Search code examples
rxml-parsingweb-scrapinghttr

Why different results with XPath 1.0 and RCurl vs httr, using substring-before an expression


When I use XPath 1.0's substring-before or -after in an expression, something happens that makes my subsequent xmlValue call throw an error. The code below shows that the XPath expression works fine with httr, but then doesn't work with RCurl.

require(XML)
require(httr)
doc <- htmlTreeParse("http://www.cottonbledsoe.com/CM/Custom/TOCContactUs.asp", useInternal = TRUE)
(string <- xpathSApply(doc, "substring-before(//div[@id = 'contactInformation']//p, 'Phone')", xmlValue, trim = TRUE))


require(RCurl)
fetch <- GET("http://www.cottonbledsoe.com/CM/Custom/TOCContactUs.asp")
contents <- content(fetch)
locsnodes <- getNodeSet(contents, "//div[@id = 'contactInformation']//p")  
sapply(locsnodes, xmlValue)

[1] "500 West Illinois, Suite 300\r\n Midland, Texas 79701\r\n Phone: 432-897-1440\r\n Toll Free: 866-721-6665\r\n Fax: 432-682-3672"

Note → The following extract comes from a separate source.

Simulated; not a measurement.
{"formula": "V4Si4O13", "space_group": "P-1", "property": "refractive index and optical absorption", "method": {"name": "r²SCAN+U by independent particles, moved to HSE06's gap, without excitons, local fields, phonons or spin–orbit coupling", "program": "dft", "known_error": "We have no test on magnets, and in our tests on 54 other crystals with direct gaps over 1.2 eV, it missed the refractive index measured below the gap by 3% on average."}, "notes": ["HSE06 can hold up moments and open a false gap in a compound that is really a metal, as many with one d electron or a mixed valence are.", "The onsets share the error of HSE06's gap. In our tests on seven magnetic oxides of Ti or V, HSE06's gap was 0.9 to 2.2 eV wider than the measured one.", "The remaining notes are on the crystal's structure and ground state.", "In our tests on oxides, the gap in r²SCAN with a U missed measured ones by 0.5 eV on average, and was about as often too wide as too narrow.", "r²SCAN+U can choose the wrong magnetic order, or give one to a crystal that really has none."], "caution": "Some of these results are doubtful; see the notes after them.", "structure": {"cell": {"a": 6.806, "b": 7.714, "c": 9.962, "alpha": 68.47, "beta": 80.29, "gamma": 77.39}, "sites": [["V", "2i", 0.0787, 0.1952, 0.4881], ["V", "2i", 0.0703, 0.5506, 0.1263], ["V", "2i", 0.4183, 0.8035, 0.5105], ["V", "2i", 0.4188, 0.4589, 0.8799], ["Si", "2i", 0.118, 0.8534, 0.7899], ["Si", "2i", 0.2319, 0.8403, 0.2217], ["Si", "2i", 0.2321, 0.4186, 0.6682], ["Si", "2i", 0.432, 0.149, 0.2074], ["O", "2i", 0.001, 0.534, 0.6516], ["O", "2i", 0.021, 0.9745, 0.1687], ["O", "2i", 0.0746, 0.643, 0.8942], ["O", "2i", 0.1262, 0.8947, 0.6162], ["O", "2i", 0.206, 0.317, 0.8476], ["O", "2i", 0.2167, 0.7634, 0.3969], ["O", "2i", 0.2816, 0.6857, 0.1426], ["O", "2i", 0.3054, 0.2717, 0.5796], ["O", "2i", 0.3334, 0.8496, 0.8313], ["O", "2i", 0.3383, 0.364, 0.1108], ["O", "2i", 0.3795, 0.1011, 0.3829], ["O", "2i", 0.3948, -0.0172, 0.1598], ["O", "2i", 0.3994, 0.5531, 0.6537]], "relaxed_in": "r²SCAN+U (U = 1 eV on V)", "starting_structure": "a calculated one from the Materials Project"}, "values": {"refractive_index_at_long_wavelengths": 2.09, "electronic_permittivity": 4.37, "refractive_index_at_589_nm": 1.7, "refractive_index_at_589_nm_by_polarisation": {"at 47° from c": 1.24, "at 30° from b": 1.73, "at 3° from a": 2.06}, "birefringence_at_long_wavelengths": 0.443, "birefringence_at_589_nm": 0.821, "abbe_number": null, "onset_of_direct_absorption_at_1_per_μm_eV": 1.15, "onset_above_band_gap_eV": 0.06, "onset_of_direct_absorption_at_10_per_μm_eV": 1.15, "efficiency_of_an_ideal_solar_cell_0.5_μm_thick_by_direct_absorption_percent": 25.8}, "ground_state": {"method": "r²SCAN+U", "program": "dft", "energy_above_hull_meV_per_atom": 78, "magnetic_order": "antiferromagnetic"}, "notes_on_the_results": {"notes": ["Every transition is moved up by 0.94 eV, which makes the least direct gap 1.15 eV, as in HSE06. The band gap in HSE06 is 1.09 eV, and without phonons nothing is absorbed between the two.", "The transition across r²SCAN+U's least direct gap is weak: its Kane energy 2|p|²/m is 0.02 eV, as a mean over polarisations. That is summed over the 2 transitions within about 0.03 eV of the lowest. No transition at that point up to 3.0 eV higher has a mean Kane energy of 1 eV. But absorption is strong just above that gap, so the transition across the least direct gap doesn't describe the edge.", "Some polarisation reaches 1 per μm at 1.15 eV, and at 1.43 eV all of them do, a spread of 0.28 eV. The first polarisation lies at 12° from a and the last at 17° from c, 66° apart.", "Up to 8 eV, the mean ε₂, smoothed, has peaks of 0.42 at 3.8 eV and 0.58 at 4.8 eV.", "Light of 589 nm lies above the direct gap, so the index there is the real part of a complex one, which we haven't tested and which can change fast with the wavelength. The mean index rises by 0.1133 from 656 to 486 nm, for an Abbe number of 6.2, which doesn't count, since the crystal absorbs at or near those wavelengths.", "Sunlight (AM1.5G) offers 44.3 mA/cm² above the band gap of 1.09 eV, of which a film 500 nm thick on a mirror, with no reflection at its front, absorbs 35.2 by direct transitions. With only the radiative loss of a perfect absorber with that gap, a film's efficiency would be 25.8%. That is as uncertain as the absorption near the edge.", "The shift exceeds the gap that it corrects, so the strength of the absorption near the edge is uncertain. Where that absorption is strong, the index is uncertain too, even at long wavelengths. In a magnet one shift for all transitions is crude, and those within an ion's own shell, which colour many such crystals, are missing."]}, "run_times": {"this_property": ["HSE06 single point with band energies (84 atoms, 9 k-points, bands at 3 k-points, spin-polarised): 2.8 min on 32 vCPUs (AMD EPYC).", "r²SCAN+U single point with independent-particle optics, 2 runs (84 atoms, 112 k-points, spin-polarised): 13 min (1 k-point for the optics, 173 empty bands) and 2.8 h (297 empty bands) on 32 vCPUs (AMD EPYC).", "Together these used 97 vCPU-hours."]}}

The code above works OK, but I want to use substring-before it to clean up the result like this:

[1] "500 West Illinois, Suite 300\r\n Midland, Texas 79701\r\n "

locsnodes <- getNodeSet(contents, "substring-before(//div[@id = 'contactInformation']//p, 'Phone')")  
sapply(locsnodes, xmlValue)

Error in UseMethod("xmlValue") : 
  no applicable method for 'xmlValue' applied to an object of class "character"

How can I use substring- and also RCurl, because RCurl is the chosen package for a more complicate operation used later?

Thank you for any guidance (or better way to achieve what I want


Solution

  • The fun argument in xpathSApply or indeed getNodeSet is only called if a node set is returned. In your case a character string is being returned and the function is ignored:

    require(XML)
    require(RCurl)
    doc <- htmlParse("http://www.cottonbledsoe.com/CM/Custom/TOCContactUs.asp")
    locsnodes <- getNodeSet(doc
                            , "substring-before(//div[@id = 'contactInformation']//p, 'Phone')")  
    > locsnodes
    [1] "500 West Illinois, Suite 300\r\n Midland, Texas 79701\r\n "
    
    > str(locsnodes)
     chr "500 West Illinois, Suite 300\r\n Midland, Texas 79701\r\n "
    

    The fun argument is not being used here in xpathSApply

    > xpathSApply(doc, "substring-before(//div[@id = 'contactInformation']//p, 'Phone')"
    +             , function(x){1}
    + )
    [1] "500 West Illinois, Suite 300\r\n Midland, Texas 79701\r\n "
    

    as your xpath is not returning a node set.